How Can I Get Better at Handling the Ball?
This will depend on the position you play in and where you’re struggling the most. If you’re constantly getting the ball stolen, have a difficult time moving down the court, and feel like the ball is controlling you instead of the other way around, then you may need to focus on how to get better at dribbling. Dribbling correctly can help you fly down the court and can teach you how to move and control the ball in a manner that will make you less vulnerable on the court and can prevent another player from swooping in for the steal. But again, this will also depend on your position and any other areas you’re weak in. If you need more help than what you’re getting at practice after school, then practice at home, practice on the weekends, and work on becoming a better player. Basketball takes patience, skill, and dedication. Don’t expect to become a pro overnight. Practice is key.
How Tall Do You Have to Be to Dunk?
If you have an average arm length, you’ll need to jump at least two feet to touch the rim of the basketball hoop and jump a total of thirty inches to dunk a ball using a regulation sized hoop. Most players agree that you must be at least six feet tall to dunk a ball, although shorter players around five feet, ten inches have been able to do so. If you’re on the shorter side, training and working on your vertical jump can help you achieve your goal of dunking, but generally, players that are six feet tall and up will have a much easier time making a slam dunk compared to players that are just a few inches shorter.
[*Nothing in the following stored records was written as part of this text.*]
Lattice="4.4996 5.0708 0 -13.4987 15.2123 0 0 0 25.6" pbc="T T F"
Ge -3.16 5.182 6.48
Ge -4.66 13.633 6.48
Ge -10.659 17.014 6.48
Ge 0.347 4.225 6.743
Ge -5.652 7.606 6.743
Ge -7.152 16.057 6.743
Pd 0.379 1.698 6.912
Ge 2.631 5.639 6.885
Ge -3.368 9.02 6.885
Pd -1.121 10.149 6.912
Ge -9.368 12.4 6.885
Pd -7.12 13.53 6.912
Pd -2.061 3.03 7.179
Ge -0.064 7.807 7.179
Ge -6.064 11.188 7.179
Pd -3.56 11.482 7.179
Ge -12.063 14.568 7.179
Pd -9.56 14.862 7.179
Pd -1.22 5.741 8.056
Pd -7.22 9.122 8.056
Pd -8.72 17.573 8.056
Pd 2.224 3.49 8.429
Pd -3.776 6.87 8.429
Pd -5.276 15.322 8.429
Ge 0.946 1.385 9.242
Ge -0.553 9.836 9.242
Ge -6.553 13.216 9.242
Ge -1.785 3.723 9.531
Pd 2.97 6.279 9.466
Pd -3.029 9.659 9.466
Ge -3.285 12.174 9.531
Pd -9.028 13.04 9.466
Ge -9.284 15.555 9.531
Ge 0.707 5.066 9.621
Ge -5.292 8.446 9.621
Ge -6.792 16.897 9.621
Pd 0.473 7.554 9.814
Pd -5.526 10.934 9.814
Pd -11.525 14.315 9.814
Ge -1.973 7.344 10.016
Ge -7.972 10.724 10.016
Ge -9.472 19.175 10.016
Pd -3.265 5.244 10.889
Pd -4.765 13.695 10.889
Pd -10.764 17.076 10.889
Pd 0.159 3.053 11.123
Pd -1.34 11.505 11.123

After reading my guide, I hope I’ve helped to answer your question of “what basketball position should I play?” As you know by now, selecting the right position and studying it will really define you as a player. It will control your success on the court, how much game time you get, and even how often you get the ball. Because of this, choosing the correct position is of the utmost importance. If you’re still not certain which position would be the best fit, try practicing in each of these positions and choose the position you feel the most at home with. You don’t have to have all the moves in the beginning, just go with a position that you’re comfortable with. Once you have determined which position suits you, then you can begin studying the pros and the way they move on the court. You can also perfect their moves and make them your own, for more of an edge on the court.